WEST SACRAMENTO, Calif. — A woman in West Sacramento is on a mission to make housing more affordable for herself and pave the way for others to do the same through a "Movable Tiny Home Policy".
33-year-old West Sacramento resident Robyn Davis has lived in her tiny home on wheels made out of a shipping container for the last five years and for the last two years on an undeveloped residential piece of land she owns in West Sacramento.
Davis has spent the last two years at city council meetings advocating for movable tiny home legislation in the fight for a solution to affordable housing.
“I had lived in what I call my big home, my 1,200 square foot home, and it was way too big," said Davis. "I had watched HGTV, one of those shows tiny home shows, and I'm like, ‘Yeah, I can do that!’”

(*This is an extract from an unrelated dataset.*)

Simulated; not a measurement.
{"formula": "K2UGeO6", "space_group": "P4_2/m", "property": "refractive index and optical absorption", "method": {"name": "r²SCAN by independent particles, moved to HSE06's gap, without excitons, local fields, phonons or spin–orbit coupling", "program": "dft", "known_error": "In our tests on 54 crystals with direct gaps over 1.2 eV, it missed the refractive index measured below the gap by 3% on average, while Abbe numbers were about a quarter too high, and absorption near the edge was often only half the measured."}, "notes": ["The onsets share the error of HSE06's gap.", "The remaining notes are on the crystal's structure and ground state.", "Where empty 5f levels set the gap, that in r²SCAN can be far narrower than a hybrid functional's, and we haven't tested it against measurement.", "With spin–orbit coupling a gap in r²SCAN is usually too narrow, so it needn't be nearer the real one than the gap without."], "caution": "Some of these results are doubtful; see the notes after them.", "structure": {"cell": {"a": 5.772, "c": 9.747}, "sites": [["K", "2c", 0, 0.5, 0], ["K", "2e", 0, 0, 0.25], ["U", "2d", 0, 0.5, 0.5], ["Ge", "2f", 0.5, 0.5, 0.25], ["O", "4j", 0.2056, 0.1197, 0], ["O", "8k", 0.2657, 0.3852, 0.3447]], "relaxed_in": "r²SCAN", "starting_structure": "a calculated one from the Open Quantum Materials Database"}, "values": {"refractive_index_at_long_wavelengths": 1.76, "electronic_permittivity": 3.11, "refractive_index_at_589_nm": 1.79, "refractive_index_at_589_nm_by_polarisation": {"across c": 1.81, "along c": 1.75}, "birefringence_at_long_wavelengths": 0.063, "birefringence_at_589_nm": 0.061, "abbe_number": 36, "onset_of_direct_absorption_at_1_per_μm_eV": 4.47, "onset_above_band_gap_eV": 0.16, "onset_of_direct_absorption_at_10_per_μm_eV": 5.08, "direct_absorption_at_589_nm_per_μm": 0, "efficiency_of_an_ideal_solar_cell_0.5_μm_thick_by_direct_absorption_percent": 0.0}, "ground_state": {"method": "r²SCAN", "program": "dft", "energy_above_hull_meV_per_atom": 0, "magnetic_order": "none"}, "notes_on_the_results": {"notes": ["Every transition is moved up by 1.77 eV, which makes the least direct gap 4.34 eV, as in HSE06. The band gap in HSE06 is 4.31 eV, and without phonons nothing is absorbed between the two.", "The transition across r²SCAN's least direct gap, at Z, is forbidden or nearly so: its Kane energy 2|p|²/m is under 0.01 eV. No transition at that point up to 3.0 eV higher has a mean Kane energy of 1 eV.", "Some polarisation reaches 1 per μm at 4.46 eV, and each has done so by 4.63 eV. But they don't all reach it at once until 4.83 eV. By axis, it is first reached at 4.46 eV across c and 4.62 eV along c.", "Up to 11 eV, the mean ε₂, smoothed, has peaks of 2.7 at 5.5 eV, 1.5 at 7.1 eV, 3.6 at 9.1 eV and 3.0 at 10.6 eV.", "With an empty 5f shell, the real absorption can begin far under HSE06's gap. UO₃'s begins about 1 eV under it (Wei et al., Chem. Sci. 16, 6744, 2025), and uranyl salts absorb from 2.5 eV (Skrodzki et al., Sci. Rep. 8, 11629, 2018), though our HSE06 gives UO₂F₂ a gap of 5.0 eV. If p, d or f levels of uranium form a band edge, spin–orbit coupling mixes them, which can brighten a weak or forbidden transition, though not one that parity forbids, and can shrink the spread between polarisations. r²SCAN misplaces the f levels of uranium, so the transitions from or to them are unreliable.", "Spin–orbit coupling, which is left out, narrows the least direct gap by 0.27 eV, and may move the onsets by as much.", "A uranyl group also absorbs light from about 2.5 eV (Skrodzki et al., 2018, Sci. Rep. 8, 11629), by an excitation within the group, which a band gap leaves out."]}, "run_times": {"this_property": ["HSE06 single point (20 atoms, 32 k-points): 66 s on 16 vCPUs (AMD EPYC).", "r²SCAN single point with independent-particle optics, 2 runs (20 atoms, 75 k-points): 25 s (1 k-point for the optics, 58 empty bands) and 10 min (91 empty bands) on 4 vCPUs.", "Together these used 60 vCPU-minutes."]}}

However, despite being on her own property, Davis says she is technically living illegally and faces tens of thousands of dollars in impact fees due to not meeting the city's current zoning and code standards.
This includes the cost of hooking up her home to city water, sewer and electricity. She currently uses a compost toilet and solar panels.
“I’m aware that I’m living illegally," said Davis. "But your standards are out-of-reach and unaffordable – not just for me but the majority of the population.”
Davis has been appealing to city council for over two years now, ever since moving her tiny home to this property. She also created an online petition and has shared her story in local groups on social media to gain community support.
“I’ve been denied a temporary use permit, denied off-grid options, denied affordability and threatened with notices to abate," said Davis. "While this entire state has a severe housing shortage, lacking of shelters and thousands on our streets living in whatever they can to survive.”
The issue Davis faces is that the city has rules for mobile homes and RVs but none specific to her situation with her tiny home on wheels.
“I don't really fit into any category right now," said Davis. “If you buy a tiny home and the impact fees – all the fees and the site plans – if all that's more than your home, not a lot of people are going to be motivated to do that."
The city has rules for accessory dwelling units – or ADUs – which is a second home on a property with an existing primary residence. But Davis' tiny home is the only thing on her property.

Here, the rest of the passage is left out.